Barbara Morrison, A Sunday Kind of Love
(Savant)
Despite a series of health setbacks in recent years, vocalist Barbara Morrison sounds ageless on her new album, a delectable selection of standards. A mainstay on the LA jazz scene for nearly four decades, she infuses everything she sings with a subtle blues sensibility. Joined by the brawny-toned tenor saxophonist Houston Person, who also co-produced the album, Morrison turns even the most familiar songs into remarkably intimate experiences.

Ed Reed, I’m A Shy Guy
(Blue Shorts Records)
East Bay vocalist Ed Reed adds another chapter to his remarkable late-blooming career with this suave and heartfelt tribute to the Nat “King” Cole Trio, his fourth release since turning 78. Covering hits (“It’s Only a Paper Moon” and “Straighten Up and Fly Right”) and undeserved obscurities (“‘Tis Autumn” and the title track), he adds a welcome dose of vulnerability to Cole’s impeccably urbane style of crooning.
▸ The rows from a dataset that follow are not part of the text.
Mg2NaRbF6 (P4/mmm) by DFT (PBEsol) => conduction-band effective mass 0.52 m_e
AlCo2Mo (Fm-3m), +3% strain along the [001] axis, no transverse cell relaxation by DFT (PBE) => electronic density of states near the Fermi level (within about 0.2 eV) 0.855 states/eV per atom, mean Fermi speed 2.451 10⁵ m/s, spin polarization near the Fermi level 34.66 %, largest atomic spin magnetic moment 1.161 μ_B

Simulation summary

HSE gives a neutral vacancy on the Si sublattice (site 3 of 5) in Ge5Si7 (P2, #3) (48-atom cell) a calculated electronic gap between occupied and empty levels of 0.000 eV.
DFT-LDA predicts that a Pb3Sn2Se2Te3(100) slab (C2/m, #12) (12.8 Å film) has an IP of 4.5 eV.
r²SCAN gives W on the Hf site in HfTi5N5 (C2/m, #12) (1 in 4) (remark: doubtful) a ΔE_sub of 3.5 eV.
r²SCAN predicts that the (100) surface of GaAl2As3 (Pmn21) (10.0 Å film) has an IP of 5.5 eV.
vdW-DF2 gives Cu on the Ni site in ScMnNi4 (F-43m, #216) (1 in 16) a density of states N(E) averaged over approximately EF ± 0.4 eV of 0.875 states/eV per atom, a spin polarization near the Fermi level of -31.48 %, a total spin moment per cell of 19.98 μ_B and a maximum local spin moment of 3.621 μ_B.
r²SCAN gives an Ir2PdGa3(101) slab (P4/mmm, #123) (11.2 Å film) a workfunction of 4.3 eV.
GGA-PBEsol gives W substituting for Ti in Ti3Cu (Pm-3m) (1 in 24) a ΔE_sub of 0.1 eV.
HSE predicts that CaMgCu4Si2Se6Te2 (Cm, #8) has a density ρ of 4.745 g/cc, a mean nearest-neighbour (NN) spacing of 2.406 Å, a lattice constant a of 10.83 Å, a unit-cell edge length b of 8.528 Å, a lattice parameter c of 8.377 Å and a β angle of the conventional unit cell of 92.72 deg.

Compound & Space group & Method & Theoretical minimum direct band gap [eV] & measured \\
\hline
Kr & No. 194 & RS-DDH & 11.95 & Kr (solid, Fm-3m): band gap 11.7 eV \\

DFT results

Task: estimate the r2SCAN+rVV10 result for C6H16Cl2N2O3 in P21.
Answer: n-type DOS effective mass 10 m0, conduction band effective density of states Nc at room temperature 8e+20 per cm³, energy offset of the second conduction band from the first 0.00 eV, hole effective mass mh* 11 m0, hole density-of-states effective mass 8.0 m0 and Nv at room temperature 5.6e+20 per cm³

Q: What does r2SCAN meta-GGA give for LiNaGe₄O₉ in Pca2₁?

With a taut but relaxed delivery unlike anyone else on the scene, Reed is once again accompanied by a stellar band led by pianist Randy Porter.

Jackie Ryan, Listen Here
(OpenArt)
Since the release of her first CD in 2000, San Rafael singer Jackie Ryan has earned a national following with a series of increasingly confident albums showcasing her lustrous voice, deft sense of swing, and polyglot repertoire. Arranged and produced by bass maestro John Clayton, Listen Here ranks among her best work. Supported by a superlative cast, including piano star Gerald Clayton (John’s son), San Diego trumpeter Gilbert Castellanos, and LA saxophonist Rickey Woodard, Ryan can dazzle with her power (“Gypsy In My Soul”) and mesmerize with blue flame sensuality (“I Loves You Porgy”).

Mike Wofford, It’s Personal
(Capri Records)
With a career stretching back to the early 1960s, Mike Wofford has steadily burnished his reputation as a pianist’s pianist. His latest solo album seems to encompass a lifetime of inspiration, with one revelatory piece after another. Nothing better captures his fierce intelligence and improvisational wit than his “Once In A Lifetime” medley, which weaves together Anthony Newley and Leslie Bricusse’s anthem from “Stop the World – I Want to Get Off” with the Talking Heads song of the same name.